LI: Tell us about yourself and your doctoral program.
TS: This is my fourth year in the PhD program at Boston University School of Theology, where I’m studying practical theology with a specialization in church and society.
I live here in Boston with my partner, Lindsey, who works as an event coordinator for a non-profit. We’re quite active in our home congregation, Faith Lutheran Church where we teach Sunday School to kids ages 3-9. My doctoral program has prepared me to answer, well, most of their questions.
LI: With respect to your studies, what question currently matters to you and why?
TS: In all of my theological work, I’m trying to ask questions about the relationship between academic and lived theologies. What difference does it all make? Is theology just texts about texts, or does it have a life in our churches and our communities?

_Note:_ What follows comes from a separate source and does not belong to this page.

formula & symmetry & theory & predicted minimum direct band gap [eV] \\
\hline
Os2BiF6 & C2/m & ML-DFT-HSE06 & 1.31 \\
According to ML-r2SCAN meta-GGA, the a-Al₂O₃/crystalline Hf₃ZrC₄ interface, with 2 O/nm² at the interface (remark: a learned potential made the glass; this method failed a lab check) has an EWF of 3.65 eV.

This question matters to me because faith in the modern world is a challenge, its complicated, and both the formal discourses of academic theology and the everyday discourses of lived faith have something to offer. The problem is neither are that great at taking the other seriously.

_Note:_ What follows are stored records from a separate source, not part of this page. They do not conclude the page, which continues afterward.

Machine-learning estimates (not simulated directly):

When the HfZn₂/GaSb(001) contact is calculated with ML-r²SCAN, the interfacial energy is 0.63 J/m2.
When ZrGe2 on SiGe(001) is calculated with ML-r²SCAN, the interfacial energy is 0.96 J/m2.
We ran ML-r²SCAN on VPt3 on AlN(10-10) and found that its interfacial energy is 2.10 J/m2.
We ran ML-r²SCAN on the ErSi/AlGaSb₂(001) contact and found that its interfacial energy is 0.28 J/m2.
We ran ML-r²SCAN on the CoAl/InAlAs₂(001) contact and found that its interfacial energy is 1.39 J/m2.
We ran ML-r²SCAN on the Nb/GaP(110) contact and found that its interfacial energy is -0.28 J/m2.
We ran ML-r²SCAN on the VRh/O-terminated diamond(111) contact and found that its interfacial energy is -4.78 J/m2.
When the Zr₃Au/AlP(001) contact is calculated with ML-r²SCAN, the interfacial energy is -0.05 J/m2.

Properties predicted by machine learning for real and hypothetical materials (not first-principles results)

ML-DFT-r2SCAN run on Sb-doped Ni at 900 K finished: free energy of grain boundary segregation = -0.72 eV
ML-r2SCAN with hybrid band edges run on GaN channel with an a-Mg2B2O5 dielectric (remark: a learned potential made the glass; this method failed a lab check) finished: conduction band discontinuity ΔEc (positive if higher in the insulator) = 3.04 eV
ML-DFT-r2SCAN run on MnSnVO6 (P42nm), (100)-oriented surface finished: surface formation energy = 1.04 J/m²
ML-DFT-r2SCAN run on MgPtAgZn (F-43m) finished: bulk modulus = 123 GPa
ML-r2SCAN+rVV10 with HSE06 band edges run on P-4m2 AlInP2(112) [zincblende (110)] on Fd-3m Si(100), fit 2 finished: valence band discontinuity ΔEv (positive if higher in the film) = -0.57 eV
ML-DFT-r2SCAN run on ScMnZn4 (F-43m) finished: formation energy from the elements = -0.24 eV/atom
an ML model of the study of adsorption in HSE06+D4 (starting from r2SCAN+rVV10's structures) run on GeSeS3 (C2), (001)-oriented surface finished: HSE06-D4 Ead of O = 2.15 eV
ML-DFT-r2SCAN run on SbIrZr (Imma), (011) surface finished: work function Φ = 4.00 eV
ML-r2SCAN+D3 run on amorphous Ge45Sb21Se34 (remark: a learned potential made the glass) finished: formation energy per atom = -0.04 eV/atom
ML-DFT-r2SCAN run on a-SiO2/a-HfO2 interface with Th–Y oxide interlayer (cation ratio 75:25) (remark: a learned potential made the glass; this method failed a lab check; the HfO2 is largely crystalline) finished: threshold-voltage change (ΔVTH) = -0.381 V
ML-DFT-r2SCAN run on LaBiO3 (C2/c) finished: conduction-band effective mass = 0.96 m_0
ML-r2SCAN with HSE06's shift run on amorphous Si/Ta-doped HfO2 (5 cation % Si and 5 cation % Ta) (remark: a learned potential made the glass; this method failed a lab check) finished: estimated Tauc optical gap = 5.29 eV
ML-r2SCAN+rVV10 run on Ca2LaIrNa4 (P2/m) finished: shear modulus of elasticity = 7.4 GPa
ML-r2SCAN+rVV10 run on amorphous Al67La33 oxynitride with 20% N (remark: a learned potential made the glass) finished: formation energy per atom = -2.98 eV/atom
ML-DFT-r2SCAN run on C9H5ClN2OS (P-1) finished: electronic contribution to the dielectric constant from r2SCAN = 3.31
ML-r2SCAN with HSE06 band edges run on Zn4O(AsO4)2 (P21/c), chlorine substituting for oxygen (ClO) (remark: further charges may be stable) finished: (+1/0) donor level above the valence band = 3.61 eV
ML-HSE06 with spin–orbit coupling run on InxGa1−xAs (x = 0.9375)/In0.25Al0.6875Ga0.0625As0.375P0.625 heterostructure, pseudomorphic on GaAs(001) (remark: this method failed a lab check) finished: valence band discontinuity ΔEv (positive if higher in the first layer) = 0.93 eV
ML-DFT-r2SCAN run on MgCr2O7 (P21) finished: hole effective mass = 14.8 m_0
ML-DFT-r2SCAN run on W11Al4 (P-1), (011)-oriented surface finished: work function Φ = 4.40 eV
ML-r2SCAN+rVV10 run on film of Pm-3m SrTiO3(110) on Im-3m W(100), coincidence cell 4 (remark: this method failed a lab check) finished: interface separation energy = 2.44 J/m²
ML-HSE06 with spin–orbit coupling run on GaAs1−xSbx (x = 0.125)/In0.6875Al0.25Ga0.0625As heterostructure, pseudomorphic on GaAs(001) (remark: this method failed a lab check) finished: conduction band discontinuity ΔEc (positive if higher in the second layer) = -0.19 eV
ML-r2SCAN+rVV10 run on Pb(AsF6)F (P-1) finished: estimated bandgap = 5.11 eV
an ML model of the study of adsorption in HSE06+D4 (starting from r2SCAN+rVV10's structures) run on CsGa (P212121), (001)-oriented surface finished: E_ads of CO (HSE06+D4) = -0.65 eV
ML-HSEsol run on Cu6Cd23SnSe30 (P1) finished: estimated bandgap = 0.45 eV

Formula	Space group	Case	Theory	Median relaxation time τ of the heat carriers [ps]
monoclinic ordered Ba0.5Sr0.5CdNiO3	C2/m	absolute temperature 300 K	ML-r2SCAN meta-GGA	5.5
Output of a DFT surrogate for real and hypothetical materials (not calculations).

| crystal | symmetry | functional | result |
|---|---|---|---|
| Ca9Cu2Sn2O14 | P21/m | ML-r2SCAN+U | average linear thermal expansivity at T = 300 K 10.1 10⁻⁶/K |
| Ti16Si14SnGe | Ibam, #72 | ML-r2SCAN, quasi-harmonic to first order | mean linear thermal expansion coefficient at 300 K from r2SCAN 9.0 10⁻⁶/K |
| Y2AgSi3 | Fmmm, #69 | ML-r2SCAN, quasi-harmonic to first order | mean linear thermal expansion coefficient at 300 K from r2SCAN 10.7 10⁻⁶/K |
| SrCa3Pu4O12 | Cmc21, #36 | ML-r2SCAN, quasi-harmonic to first order | mean linear thermal expansion coefficient at 300 K from r2SCAN 9.2 10⁻⁶/K |
| IrAu2 | Pmmn, #59 | ML-r2SCAN | average linear thermal expansivity at T = 300 K 12.7 10⁻⁶/K |
| Mo3Al | Pm-3n, #223 | ML-r2SCAN | average linear thermal expansivity at T = 300 K 5.6 10⁻⁶/K |
| LaNb3O9 | Cmcm | ML-r2SCAN, quasi-harmonic to first order | mean linear thermal expansion coefficient at 300 K from r2SCAN 7.6 10⁻⁶/K |
| Ho2MgTa6B18 | R-3m | ML-r2SCAN, quasi-harmonic to first order | mean linear thermal expansion coefficient at 300 K from r2SCAN 5.6 10⁻⁶/K |
| CrRh3 | I4/mmm, #139 | ML-r2SCAN, quasi-harmonic to first order | mean linear thermal expansion coefficient at 300 K from r2SCAN 9.4 10⁻⁶/K |
| CuMg2InS4 | I-42m, #121 | ML-r2SCAN, quasi-harmonic to first order | mean linear thermal expansion coefficient at 300 K from r2SCAN 7.1 10⁻⁶/K |
| Ca3P2O8 | C2/c, #15 | ML-r2SCAN, quasi-harmonic to first order | mean linear thermal expansion coefficient at 300 K from r2SCAN 14.6 10⁻⁶/K |
| C13H13ClN2O | P-1, #2 | ML-r2SCAN, quasi-harmonic to first order | mean linear thermal expansion coefficient at 300 K from r2SCAN 21.8 10⁻⁶/K |
| ZrIn3Ga8C10 | Pm, #6 | ML-r2SCAN | average linear thermal expansivity at T = 300 K 7.1 10⁻⁶/K |
| Pd2Pb | Pnma | ML-r2SCAN, quasi-harmonic to first order | mean linear thermal expansion coefficient at 300 K from r2SCAN 17.4 10⁻⁶/K |
| BiAs | R3m, #160 | ML-r2SCAN+rVV10, quasi-harmonic to first order | mean linear thermal expansion coefficient at 300 K from r2SCAN 10.9 10⁻⁶/K |
| PbZr3O2 | P63/mmc | ML-r2SCAN, quasi-harmonic to first order | mean linear thermal expansion coefficient at 300 K from r2SCAN 9.9 10⁻⁶/K |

LI: In what ways has the LI Doctoral Fellowship supported your formation as a theological educator?
TS: Two things. One, is that while most of our doctoral programs train us to be scholars in our specialized disciplines, there aren’t many chances to think about our work within the context of theological education which today brings a whole variety of challenges. Two, the actual fellowship I’ve found in my cohort comes at the perfect time. Just as coursework ends and our doctoral work becomes more solitary, this cohort has provided a vital community, one of faith and learning. Of course at the end of our programs there will be just one name on the dissertation, but that’s always partially untrue. We do this work in debt to those who walk with us along the way. This kind of support here surprised me, but I’m very grateful for it.
LI: How would you advise eligible doctoral students who are interested in applying for this fellowship?
TS: It’s helpful, I think, if you can locate yourself within the diversity of theological education: stand alone seminaries, university-based divinity schools, undergraduate programs, Catholic contexts, etc. They all bring their own particularities and it’s helpful if you can situate yourself on the map. But more than anything else, write the best essay you can. Write thoughtfully and creatively. Really demonstrate your commitment to the academy and the church.